Google uses LSI to assess the meaning of the written content on your blog or website. Latent semantic indexing is a misnomer for ‘latent semantic analysis,’ a statistical analytical technique that can use character strings to determine the semantics of text – what that the text actually means.

Here we shall discuss some aspects of LSI that make you think differently about keywords and how you write your content. Keep in mind that Google is larger in the search traffic it gets that all the other search engines combined. Also, some of these others use Google data. That is why we focus on it.

Table of Contents Show

What is Latent Semantic Indexing?

Google’s objective is to provide its clients with the best information it can when they carry out a search. Google must therefore fully understand exactly what information searchers are looking for when they use keywords for information, and also how well each indexed web page provides that information.
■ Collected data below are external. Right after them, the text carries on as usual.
Simulation summary

formula, space group, functional, remark, result, experiment
CdZn₃Se₄, P4̄3m, r²SCANh, -, theoretical minimum direct band gap 2.16 eV; mass density 5.37 g/cm^3; E_hull (compound itself excluded from the hull) 14 meV atom⁻¹, "CdZn3Se4 (alloy, F-43m): band gap = 2.46 eV (film, 15 K, photoluminescence)"
Ti₂VO₅, Cmcm, DFT-HSE06, -, theoretical minimum direct band gap 0.87 eV; mass density 4.08 g/cm^3; E_hull (compound itself excluded from the hull) 19 meV atom⁻¹, -
RaIn₂P₂, P6₃/mmc, DFT-HSE06, -, theoretical minimum direct band gap 0.46 eV; mass density 5.95 g/cm^3; E_hull (compound itself excluded from the hull) 24 meV atom⁻¹, -
K3InP2, Ibam, DFT-HSE06, -, theoretical minimum direct band gap 1.56 eV; theoretical fundamental gap including spin–orbit effects 1.54 eV, -
CsDySe₂, R3̄m, DFT-HSE06, 4f levels left out, theoretical minimum direct band gap 3.39 eV; theoretical fundamental gap including spin–orbit effects 2.46 eV, -
CdIn4As4Se, R3m, DFT-HSE06, -, theoretical minimum direct band gap 0.44 eV; theoretical fundamental gap including spin–orbit effects 0.31 eV, -
CsPr2Ag3Te5, Cmcm, DFT-HSE06, 4f levels left out, theoretical minimum direct band gap 1.74 eV; theoretical fundamental gap including spin–orbit effects 1.35 eV, -
Mg₂NbN₃, Cc, DFT-HSE06, -, theoretical minimum direct band gap 2.79 eV; theoretical fundamental gap including spin–orbit effects 2.59 eV; mass density 4.86 g/cm^3; E_hull (compound itself excluded from the hull) 19 meV atom⁻¹, -
Sr2CaTi3O9, P4/mmm, DFT-HSE06, -, theoretical minimum direct band gap 3.78 eV; theoretical fundamental gap including spin–orbit effects 3.34 eV, -
CrSiSe3, R-3, DFT-HSE06, -, theoretical minimum direct band gap 2.37 eV, -
MgCdZn₂S₄, I4̄2m, DFT-HSE06, -, theoretical minimum direct band gap 3.26 eV; theoretical fundamental gap including spin–orbit effects 3.24 eV, -
Bi₃InO₇, C222₁, DFT-HSE06, -, theoretical minimum direct band gap 0.53 eV; theoretical fundamental gap including spin–orbit effects 0.41 eV; mass density 8.97 g/cm^3; E_hull (compound itself excluded from the hull) 126 meV atom⁻¹, -
scheelite-type DyNbO₄, -, DFT-HSE06, 4f levels left out, theoretical minimum direct band gap 5.74 eV; theoretical fundamental gap including spin–orbit effects 5.58 eV, "DyNbO4 (C2/c): optical gap = 4.93 eV (from a fit with excitons, not a Tauc plot, at room temperature, by diffuse reflectance, on a powder); DyNbO4 (monoclinic fergusonite, C2/c): band gap = 4.93 eV (powder, UV-vis diffuse reflectance)"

Google’s latent semantic indexing (LSI) algorithm was developed to use the character strings in a document to establish its semantic relevance to the search term (keyword) used. In other words, to help establish the true meaning of the text on a blog post or web page.
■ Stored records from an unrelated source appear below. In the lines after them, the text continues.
Calculated properties

MoVSe₂Te₂ (P3m1), Ga_Mo, sublattice concentration 1/4
functional: r2SCAN+rVV10
remark: doubtful
substitution energy E_sub: 2.59 eV

Sc₂HfRu₃ (P4/mmm), neutral Hᵢ, supercell size: 24 atoms
functional: DFT-r2SCAN
max. displacement of host atoms: 0.116 Å

caesium hexachloroplumbate(IV) (Cs₂PbCl₆) (P-3m1), (10-10) surface, 6.3-Å-thick slab
functional: DFT (LDA)
remark: doubtful: it includes the strain energy of another functional's geometry
surface energy σ: 0.17 J/m^2

cubic zirconium pyrovanadate (Pa-3), H_O (next to 1 V), sublattice concentration 1/28
functional: DFT-HSE06
substitution energy E_sub: 3.67 eV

DFT results

| crystal | symmetry | functional | DOS within ~0.4 eV of EF [states/eV per atom] |
|---|---|---|---|
| Fe1 Sn2 Zr6 | P-62m, #189 | r2SCAN | 0.967 |
| Ba3 In1 O1 | R-3m, #166 | r2SCAN+SOC | 0.741 |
DFT results

LaMg$_{14}$Al in Amm2 was studied in DFT (r2SCAN), where its electric field gradient V$_{zz}$ at La equals -8.35 ×10²¹ V/m², its lanthanum electric field gradient (EFG) asymmetry parameter equals 0.98, its La NQCC (absolute value) equals 41.6 MHz, its La NQR frequency ν$_{NQR}$ (highest line) equals 7.98 MHz, its electric field gradient V$_{zz}$ at Al equals -2.79 ×10²¹ V/m² and its aluminum electric field gradient (EFG) asymmetry parameter equals 0.05.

According to DFT (r2SCAN), La3InO6 (Cmc21) has a static dielectric constant of 17.7.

The LSI algorithm considers all the constituent terms used in the text of a document to establish its true meaning in relation to the keywords employed. That is why it is important to be specific when searching for information on Google. If you use the word ‘Apache’ as a search term in Google, your first six results include the web server application, the Native American tribe, the apache helicopters and an oil and gas exploration company using that name.

You cannot assume that Google will return the same definition for the search term as you are thinking about. You must not only use your main keyword, but define its definition in relation to your use of it.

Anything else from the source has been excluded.